Come to find out, it is a term used to describe an application completely devoid of any grease. In other words, someone didn’t grease the equipment at all and according to the guilty parties, these fictitious “grease worms” must have eaten the grease!
That got me thinking about the different oil viscosities and grease thickeners and how not all greases are created equal. We must look at each application individually and determine the correct oil viscosity and the correct thickener or “soap” that will work best in the application. You see, the thickeners have different characteristics that affect the performance. The term “LETS” can get us close to our final selection.
- Load – what load will the bearing be supporting during its life cycle? Heavily loaded bearings are typically slower moving and would require a more viscous base oil to help separate the metal surfaces moving opposite each other. I might choose a calcium sulfonate thickener for this application because this thickener has excellent load carrying capabilities.
- Environment – where will the bearing be located? Is it outside, exposed to the elements? Is it in the fracking world where water, dust, dirt, vibration, rain, or chemicals etc. will have an effect on the grease’s performance? Choose the thickener wisely as now a lithium complex or aluminum complex soap may be the best general purpose option.

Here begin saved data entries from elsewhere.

Machine-learning estimates for known or invented materials (not first-principles results).

ML-r2SCAN+rVV10 gives amorphous Si81Zr10Al6B3 oxide (remark: a learned potential made the glass) an average cation coordination of 4.08.

ML-r2SCAN+rVV10 with HSE06 band edges predicts that a hexagonal AlB2 (0001) contact to trigonal GaPO4 (0001) (remark: this method failed a lab check) has a p-type barrier height of 4.97 eV.

ML-r2SCAN+rVV10 predicts that CsCu2BrCl2 [P2_1/m, no. 11] has a F_vib(600 K) of -233 meV atom⁻¹.

ML-r2SCAN+rVV10 predicts that InMo3Se3 [P-3, no. 147] has a cohesive energy Ec of 4.58 eV/atom.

Surrogate-model predictions for known or invented materials (not first-principles results)

Calculations on the BaCaMgAs2(132) surface (space group No. 36) with ML-r2SCAN+rVV10 yield a surface energy σ of 0.88 J m⁻².
With ML-r2SCAN+rVV10, we obtain for Fd-3m ZrW2(100) on Fm-3m TaN(100) (remark: this method failed a lab check) a work of separation of 4.07 J m⁻².
With ML-r²SCAN, we obtain for a neutral missing O atom in Mg15OsSi16O48 (space group No. 8) (O-rich conditions) a defect formation enthalpy ΔHf of 4.96 eV.
Calculations on the Y6Sn5Ag(001) surface (space group No. 11) with ML-r²SCAN yield a workfunction of 3.46 eV.
Calculations on a CuAu(101) coating on Sr-ended orthorhombic perovskite-structured SrSnO3(010) with ML-r2SCAN+rVV10 with HSE06 band edges yield an electron Schottky barrier of 0.96 eV.
With ML-HSE, we obtain for As3H5F5O2P (space group No. 14) a predicted bandgap of 5.61 eV.
With ML-r²SCAN, we obtain for Sr2Pt3AgGe4 (space group Cmmm) a plasma energy of 4.61 eV.
Calculations on Ba35BeO36 (space group No. 156) with ML-r²SCAN yield an isotopically pure average lattice thermal conductivity at 300 K (r2SCAN, BTE) of 1.23 W/m·K.
Calculations on LaLuO3/La0.5Y0.5Al0.75Sc0.25O3, coherently strained to (001)-oriented SrHf0.75Ti0.25O3 with an ML model of a dielectric-dependent hybrid with spin–orbit coupling (remark: this method failed a lab check) yield an electron barrier from the first layer into the second layer of -0.42 eV.
With ML-r2SCAN+rVV10 with HSE06 band edges, we obtain for the ML ZrS2/Au(100) interface (remark: this method failed a lab check) an electron Schottky barrier of 0.36 eV.
Calculations on Ra2ZnUO6 (space group P21) with ML-GGA-PBEsol yield a bulk modulus B0 of 94 GPa.
Calculations on gallium-germanium-arsenic-selenium-sulfur glass (11 at.% Ga, 6 at.% Ge, 24 at.% As, 43 at.% Se and 16 at.% S) with ML-HSE (remark: a learned potential made the glass) yield a predicted electronic band gap ignoring tail states of 2.23 eV.
Calculations on amorphous B46N40C10H4 at 3.013 g/cm³ with ML-r2SCAN+rVV10 (remark: a learned potential made the glass) yield an energy of formation ΔEf of -0.62 eV atom⁻¹.
With ML-HSE06 with spin–orbit coupling, we obtain for SiGe (Ge content 75%)/InGaP (In content 37.5%), coherently strained to (110)-oriented Si0.875Sn0.125 (remark: this method failed a lab check) an electron barrier from the first layer into the second layer of 0.21 eV.
Calculations on amorphous La61Si29Li10 oxynitride with 32% N with ML-r2SCAN with HSE06's shift (remark: a learned potential made the glass; this method failed a lab check) yield a predicted band gap energy by the Tauc method of 3.64 eV.
With ML-r²SCAN, we obtain for Fe5Pd (space group No. 65) an electron-phonon resistivity at 300 K of 6.4 μΩ·cm.
With ML-r²SCAN, we obtain for LiMnH4P4O14 (space group No. 2) (remark: without LO-TO splitting) a highest Γ-point phonon frequency of 3332 cm^-1.
Calculations on Na2CdS2 (space group No. 72) with ML-r²SCAN yield a low-frequency dielectric constant of 10.8.
With ML-r2SCAN with HSE06 band edges, we obtain for a S atom occupying a N lattice site in SrHfN2 (space group No. 166) (remark: further charges may be stable) a (-/0) level relative to the valence band maximum of 1.55 eV.
With ML-HSE, we obtain for CsRbLaSbSe2S2 (space group Pnma) a predicted bandgap of 2.34 eV.
With ML-r²SCAN, we obtain for TiNb4C5 (space group No. 166) a modulus of rigidity (G) of 209 GPa.
Calculations on In0.75Ga0.25As0.8125Sb0.1875/GaAsSb (Sb content 75%), coherently strained to (110)-oriented AlSb with ML-HSE06 with spin–orbit coupling (remark: this method failed a lab check) yield an electron barrier from the first layer into the second layer of 0.45 eV.
Calculations on Li2S5O16 (space group No. 1) (temperature: 300) with ML-r²SCAN yield an isotopically pure average lattice thermal conductivity at 300 K (r2SCAN, BTE) of 0.83 W/m·K.
With ML-rev-vdW-DF2, we obtain for BeCu4Ni3Se8 (space group No. 8) a predicted bandgap of 0.00 eV.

A fitted model's guesses for materials that may not exist:

ML-r²SCAN and r²SCAN+rVV10 predicts that orthorhombic Zn2PI (space group Imma) has a static dielectric constant of 13.8. ML-r2SCAN meta-GGA predicts that trigonal AgZnGaF6 (space group P-31c) has a static dielectric constant of 6.37. ML-r2SCAN meta-GGA predicts that monoclinic CaCuOF (space group Cm) has a static dielectric constant of 8.0. ML-PBE0 gives Ca5Sc6O14 (space group Cmc21) a static dielectric constant of 21.6. ML-r2SCAN meta-GGA gives Li2CN2 (space group R-3) a static dielectric constant of 5.13. ML-r²SCAN0 gives monoclinic Ca7Y4Hf3O19 (space group Pc) a static dielectric constant of 18.5. ML-r2SCAN meta-GGA gives orthorhombic lutetium(III) sulfide (Lu2S3) (space group Pnma) a static dielectric constant of 18.7. ML-r²SCAN+rVV10 gives monoclinic V2BiSbTe6 (space group C2/m) a static dielectric constant of 37.7. ML-r2SCAN meta-GGA predicts that trigonal BaSr2MgHf2O8 (space group P-3m1) has a static dielectric constant of 32.3. ML-r²SCAN+U and HSE06 gives Al3FeCo2F18 (space group R-3) a static dielectric constant of 6.15. ML-r2SCAN meta-GGA gives Al2SeO6 (space group P42/mnm) a static dielectric constant of 10.3. ML-r²SCAN and HSE06 gives trigonal yttrium oxide sulfide (Y2O2S) (space group P-3m1) a static dielectric constant of 12.6.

{"compound": "a-Al2Ti2O7/Ge7Sn gate stack", "method": "ML-r2SCAN with hybrid band edges", "remark": "a learned potential made the glass; this method failed a lab check", "electron barrier from Ge7Sn into Al2Ti2O7 [eV]": 2.0}
{"compound": "SiS2", "space_group": "P21, #4", "system": "gallium dopant on a silicon site, in the growth environment that most promotes this defect", "method": "ML-r2SCAN+rVV10 with HSE06 band edges", "remark": "further charges may be stable", "defect formation energy with EF halfway between the VBM and CBM [eV]": 0.3}
{"compound": "Ti15IrO32", "space_group": "C2, #5", "system": "niobium dopant on a titanium site", "method": "ML-DD-RSH-CAM", "remark": "further charges may be stable", "charge-state transition level (+1/0) referenced to the VBM [eV]": 2.6}
{"compound": "TbCuAs2", "space_group": "P4/nmm, #129", "method": "ML-HSE06 hybrid DFT", "remark": "4f levels left out", "estimated electronic band gap [eV]": 0.0}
Estimates, from a fitted model

# ML-estimated Debye temperature [K]; ML-estimated enthalpy of formation [eV per atom]; ML-estimated fusion temperature [K]; ML-estimated highest phonon frequency [meV]
iridium rhodium nickel selenide Ir0.58Rh0.324Ni0.036Se2 is 232, -0.43, 1369, 32.7
ytterbium palladium germanide YbPd2Ge is 193, -0.9, 1539, 26.9
calcium copper gallium silicide Ca2Cu2Ga0.8Si0.2 is 282, -0.29, 937, 32.7
Al2CeNi5 is 368, -0.54, 1449, 44.9
HfPt4As2 is 204, -0.68, 1511, 29.5
intermetallic Ba0.4Sr0.6Pb3 is 130, -0.44, 976, 16.2
zirconium hafnium tantalum nitride ZrHfTaN3 is 505, -1.7, 3112, 73.9
intermetallic NbMoTi is 341, -0.12, 2143, 36.3
intermetallic V1.42Ir0.58 is 430, -0.43, 2172, 42.0
MgPdS8V4 is 351, -1.1, 1518, 53.0
intermetallic Ag2Bi is 162, 0.06, 807, 16.5
calcium lithium magnesium germanide CaLi2Mg2Ge2 is 411, -0.48, 1205, 45.5
intermetallic Tl2Cr (Cmmm) is 137, 0.17, 826, 19.6
intermetallic Er2Pd2Sn is 214, -1.0, 1618, 23.9
La2Co5B4 is 467, -0.41, 1668, 78.5
lead cobalt ruthenium selenide PbCo3Ru4Se12 is 281, -0.44, 1207, 35.0
YPPt5 is 266, -0.8, 1881, 39.9
titanium cerium oxide TiCeO is 324, -2.2, 2109, 50.6
BaAg2SnSe3.92S0.08 is 160, -0.8, 1119, 32.8
yttrium osmium oxide Y3OsO7 is 473, -3.1, 2134, 99.1
cerium ruthenium oxide CeRuO4 is 446, -2.4, 1811, 84.6
HoKMo2H2O9 is 299, -2.2, 1080, 208
iron tantalum vanadium oxide FeTaV4O8 is 487, -2.5, 1935, 90.2
tin iridium nitride SnIr3N (Pm-3m) is 241, -0.01, 1521, 59.0
gadolinium ruthenium boride GdRu2B2 is 358, -0.54, 1959, 82.6
BaHfLi2Se4 is 196, -1.7, 1441, 41.4
sodium potassium iridium oxide NaK3IrO4 is 268, -1.5, 1054, 86.3
Sr2MnZn2P2O2 is 290, -1.6, 1544, 61.0
Fe3Cu3Sn4Se8S2 is 212, -0.43, 943, 37.8
CaB12Os4 is 603, -0.34, 2338, 118
TiFe2Ge is 569, -0.46, 1844, 37.0
Pt5BP is 229, -0.31, 1451, 78.1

Estimates from a network trained on simulations for real and hypothetical materials:

Compound; Space group; Case; Functional; E_f (close antisite pair) [eV]
orthorhombic InSb(P2O7)2; Pna2_1, No. 33; single In ↔ Sb site swap, charge: 0; ML-r²SCAN; 1.4
orthorhombic Sr9Sc10Zn6Ge14; Immm, No. 71; single Sc ↔ Ge site swap, charge: 0; ML-r²SCAN; 2.5
monoclinic Er2TeSi; P2_1/m, No. 11; single Te ↔ Si site swap, charge: 0; ML-r²SCAN; 1.2
monoclinic LiHf2TiSe6; Pm, No. 6; single Hf ↔ Ti site swap, charge: 0; ML-r2SCAN+rVV10; -0.1
cubic CoSi2; Fm-3m, No. 225; single Co ↔ Si site swap, charge: 0; ML-r²SCAN; 2.6
hexagonal Zr5CaSb3; P6_3/mcm, No. 193; single Ca ↔ Sb site swap, charge: 0; ML-r²SCAN; 2.5
triclinic H3C6NClF5; P1, No. 1; single C ↔ H site swap, charge: 0; ML-r²SCAN; 1.6
GaAlN2; I-42d; Al and Ga on each other's sites, charge: 0; ML-r²SCAN; 0.1
hexagonal Sn15Cr; P-6m2, No. 187; single Cr ↔ Sn site swap, charge: 0; ML-r²SCAN; 1.5
triclinic Mg2CdCu3B2C15; P-1, No. 2; single B ↔ Cd site swap, charge: 0; ML-r²SCAN; 3.5
trigonal CaSrZnF6; P-31c, No. 163; single Sr ↔ Zn site swap, charge: 0; ML-r²SCAN; 1.5
In7ScO12; C2/c; Sc and In on each other's sites, charge: 0; ML-r²SCAN; 0.0
orthorhombic NiV2O6; Pbcn, No. 60; single V ↔ Ni site swap, charge: 0; ML-r²SCAN; 1.8
tetragonal Hf2Pt3Ag; P4mm, No. 99; single Ag ↔ Hf site swap, charge: 0; ML-r²SCAN; 1.8
tetragonal AlGaP4O11; I4_1cd, No. 110; single Al ↔ P site swap, charge: 0; ML-r2SCAN+rVV10; 2.1
cubic LaNi2; Fd-3m, No. 227; single La ↔ Ni site swap, charge: 0; ML-r²SCAN; 2.4
Sr2LaInRh5W; R-3m; In and La on each other's sites, charge: 0; ML-r²SCAN; 1.3
AcY3O6; Ia-3; Ac and Y on each other's sites, charge: 0; ML-r²SCAN; 0.0
Sb3AlN4; P-43m; Al and Sb on each other's sites, charge: 0; ML-r²SCAN; 1.8
hexagonal Mo2O3S; P-6m2, No. 187; single S ↔ O site swap, charge: 0; ML-r2SCAN+rVV10; 1.0
YAuO3; P63cm; Au and Y on each other's sites, charge: 0; ML-r²SCAN; 3.3
Te3YIr8; R3m; Te and Y on each other's sites, charge: 0; ML-r²SCAN; 1.2
tetragonal NdPd2Ge2; I4/mmm, No. 139; single Pd ↔ Ge site swap, charge: 0; ML-r²SCAN; 1.4
hexagonal Mn5Si3; P6_3/mcm, No. 193; single Si ↔ Mn site swap, charge: 0; ML-r²SCAN; 2.4
hexagonal Ho6PtBi2; P-62m, No. 189; single Ho ↔ Pt site swap, charge: 0; ML-r²SCAN; 3.3
cubic LaFe; Pm-3m, No. 221; single Fe ↔ La site swap, charge: 0; ML-r²SCAN; 2.8
cubic Ta2VOs; Fm-3m, No. 225; single Ta ↔ Os site swap, charge: 0; ML-r²SCAN; 0.8
cubic Co8LiTe8; Fm-3m, No. 225; single Co ↔ Li site swap, charge: 0; ML-r²SCAN; 1.2
tetragonal NaAmW2O8; I-4, No. 82; single Na ↔ W site swap, charge: 0; ML-r²SCAN; 4.3
Ga5Sn3As; P63/mmc; Sn and As on each other's sites, charge: 0; ML-r²SCAN; 0.5
RhIrSb2S2; P21; Ir and S on each other's sites, charge: 0; ML-r2SCAN+rVV10; 4.0
cubic Co2USi; Fm-3m, No. 225; single Si ↔ U site swap, charge: 0; ML-r²SCAN; 2.3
Predictions of a model fitted to DFT for materials that may not exist.

Calculations on a neutral Po vacancy in ZrSn2Po4 (Pbam) (Po-rich) with ML-r2SCAN+rVV10 yield a formation energy E_f of 1.59 eV.
Calculations on a neutral silicon vacancy (V(Si)) in Al9Si5 (P63/m) (Si-rich) with ML-r2SCAN yield a formation energy E_f of 0.79 eV.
At the ML-r²SCAN with HSE06 band edges level, the Sn_In defect in InTa3O9 (C2/m) (remark: further charges may be stable) shows a charge-state transition level (+/0) referenced to the VBM of 3.97 eV.

According to ML-DFT (r2SCAN), FeAlN (P4/mmm) has an intrinsic resistivity at 300 K of 22.9 μΩ-cm.

At the ML model of a dielectric-dependent hybrid+SOC level, SrZr0.75Sn0.25O3/CaZrO3 on KNbO3(001) (remark: this method failed a lab check) shows a VBM of SrZr0.75Sn0.25O3 relative to CaZrO3 of -0.14 eV.

At the ML-vdW-DF-cx level, Zr5Se4 (I4/m) shows a heat of formation of -1.22 eV atom⁻¹.

According to an ML model of the study of a defect (r²SCAN+rVV10, against HSE06's band edges), the H_i defect in LiFe4Cu7Sn4Se16 (C2/m) (remark: further charges may be stable) has a formation energy of the defect with the Fermi level at mid-gap, under growth conditions that favour it of 1.37 eV.

According to ML-r²SCAN+rVV10, Cs2MoO2Se2 (P21/c) has an effective hole mass of 3.5 m₀.

At the ML-r²SCAN+rVV10 level, CaTe (Fm-3m) (at 300 K) shows an isotope-pure lattice thermal conductivity (LTC) of 12.9 W/m-K.

According to ML-DD-RSH-CAM, the Va_O defect in S18H6Cl6N2O4 (P21/c) (remark: further charges may be stable) has a charge-state transition level (0/-) referenced to the VBM of 3.37 eV.

According to ML-DFT (r2SCAN), La and Pd on each other's sites in La4PdSn8 (Pmm2) (charge: 0) has an energy cost of swapping two nearby atoms of 2.67 eV.

According to ML-DFT (r2SCAN), the (131) surface plane of Er5Zr9C3N11 (C2/m) has a WF of 2.24 eV.

According to ML-r²SCAN+rVV10, orthorhombic V2B3 (111)/hexagonal PtSn (10-11) (remark: this method failed a lab check) has a work of separation per unit area of 2.89 J m⁻².

According to ML-r²SCAN+rVV10 with HSE06 band edges, Al (111) on a rutile-structured GeO2 (110) substrate has an n-type Schottky barrier height of 0.43 eV.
Predictions of a model fitted to DFT for materials that may not exist

ML-r²SCAN predicts that Y3Mg3RhPdCu in P-6 has a shear-wave speed cs of 2.09 km s⁻¹.

ML-r²SCAN predicts that LaZn5Ga7 in Imm2 has a shear-wave speed cs of 1.76 km s⁻¹.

Within ML-r2SCAN+rVV10, graţianite (Bi2MnS4) (T = 300 K) is found to have a tunnelling percent of conductivity of 19.
Within ML-r²SCAN, Ca2Sn (space group Pnma) (at 300 K) is found to have a tunnelling percent of conductivity of 9.
Within ML-r²SCAN, AlO6Rb3Sc2 (space group P1) (T = 300 K) is found to have a tunnelling percent of conductivity of 22.
CaCu2O3 (space group Cmmm) (T = 300 K) was studied in ML-r²SCAN, where its tunnelling percent of conductivity equals 6.
AlGeLiO4 (space group Pbca) (T = 300 K) was studied in ML-r²SCAN, where its tunnelling percent of conductivity equals 11.
Within ML-r2SCAN+rVV10, CaCdS4Si (space group Ama2) (T = 300 K) is found to have a tunnelling percent of conductivity of 19.
Gd3LaS6 (space group P21/m) (T = 300 K) was studied in ML-r²SCAN, where its tunnelling percent of conductivity equals 7.
Within ML-r²SCAN, HfO4Sr2 (space group Pbca) (T = 300 K) is found to have a tunnelling percent of conductivity of 16.
Within ML-r²SCAN, BaLa2S4 (space group Fd-3m) (T = 300 K) is found to have a tunnelling percent of conductivity of 6.
AsBrTe (space group P3m1) (T = 300 K) was studied in ML-r2SCAN+rVV10, where its tunnelling percent of conductivity equals 4.
Within ML-r²SCAN, Mg4S16Sc7Y (space group Cmc21) (T = 300 K) is found to have a tunnelling percent of conductivity of 15.
Rb2PdS2 (space group Immm) (at 300 K) was studied in ML-r2SCAN+rVV10, where its tunnelling percent of conductivity equals 3.
CoO6TaTe (space group P-31c) (T = 300 K) was studied in ML-r2SCAN+U, where its tunnelling percent of conductivity equals 9.
Within ML-r²SCAN, Ca3MoO6 (space group R3) (T = 300 K) is found to have a tunnelling percent of conductivity of 8.
AsCa4NTe (space group Cmcm) (T = 300 K) was studied in ML-r2SCAN+rVV10, where its tunnelling percent of conductivity equals 11.
Br6CaNi2 (space group P-31m) (T = 300 K) was studied in ML-r2SCAN+U, where its tunnelling percent of conductivity equals 4.
Within ML-r²SCAN, CuLiS4Tl2 (space group P63) (T = 300 K) is found to have a tunnelling percent of conductivity of 5.
Cu2CaSiTe4 (space group I-42m) (at 300 K) was studied in ML-r2SCAN+rVV10, where its tunnelling percent of conductivity equals 9.
Within ML-r²SCAN, Mg2O9S3Si2Sm4 (space group Pbcm) (T = 300 K) is found to have a tunnelling percent of conductivity of 18.
Nb2O5 (niobia) (space group C2/m) (T = 300 K) was studied in ML-r²SCAN, where its tunnelling percent of conductivity equals 6.
BaNiO12P4 (space group P31) (T = 300 K) was studied in ML-r2SCAN+U, where its tunnelling percent of conductivity equals 15.
AlLa3MnS7 (space group P63) (T = 300 K) was studied in ML-r²SCAN, where its tunnelling percent of conductivity equals 13.
Within ML-r²SCAN, O3PdZn (space group R3c) (T = 300 K) is found to have a tunnelling percent of conductivity of 2.
Within ML-r²SCAN, AgAsS4Zn (space group I-4) (T = 300 K) is found to have a tunnelling percent of conductivity of 7.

formula; symmetry; theory; absorptive part ε_2 of the complex permittivity for 633 nm light
Ni8Cu15Co4Ga2Ge; R3, #146; ML-DFT (r2SCAN); 19.2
| crystal | symmetry | system | method | remark | result |
|---|---|---|---|---|---|
| MnNi2YN | P-3m1 | (10-11) surface | an ML model of the study of adsorption in HSE06 (starting from r²SCAN's structures) | - | NH₃ adsorption energy (HSE06) -1.00 eV |
| BaPtSi | P2₁3 | pair of Pt_Si and Si_Pt antisite defects, charge: 0 | ML-r2SCAN | - | close anti-site pair energy 2.22 eV |
| (100) Mn₅O₂ surface | C2/c | - | ML-RPBE | - | DFT-RPBE adsorption energy E_ads of N -0.82 eV |
| Ag(111) on VN(001) (rock salt structure) | - | - | ML-r²SCAN+rVV10 | this method failed a lab check | ideal work of separation 1.34 J/m² |
| (11-20) Zr₂MnCr₂CoTc surface | P321 | - | ML-r2SCAN | - | r2SCAN-calculated adsorption energy E_ads for OOH 1.46 eV |
| InGaAs₂ with an Al₀.₉In₀.₁O₁.₅ overlayer | - | - | ML-r²SCAN with hybrid band edges | a learned potential made the glass; this method failed a lab check | conduction-edge offset (Al₀.₉In₀.₁O₁.₅ minus InGaAs₂) 2.17 eV |
| NiSi₂ (110) [Fm-3m]/HgCdTe₂ (001) [P-4m2] [zincblende (100)] interface | - | - | ML-r²SCAN+rVV10 with HSE06 band edges | this method failed a lab check | Ec − EF at the interface -0.13 eV |
| crystalline OsZrC2 on amorphous HfO2 with 4.5 O/nm² between them | - | - | ML-r2SCAN | a learned potential made the glass; this method failed a lab check | effective workfunction Φ_eff 3.93 eV |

- Temperature – In West Texas, the temperature swings can be 60 degrees from night to day. This might affect the performance of the grease as it relates to pumpability, especially in an automatic grease system like this facility was using. Now, the thickener might deter the flow of the grease as some soaps are known not to pump well, like a calcium sulfonate.
- Speed – what is the bearing speed? Faster and smaller typically have the need for a lighter viscosity base oil and a more flowable thickener. Conversely, a large, heavily loaded slow moving bearing would require a more viscous base oil and a more robust soap to help carry the load.
In conclusion, LETS investigate each application on its own merits to make the best final determination for which grease should be used; and, precision lubrication using ultrasound can help ensure that the right amount of grease is being used, and might just help avoid the infiltration of the dreaded “grease worm”!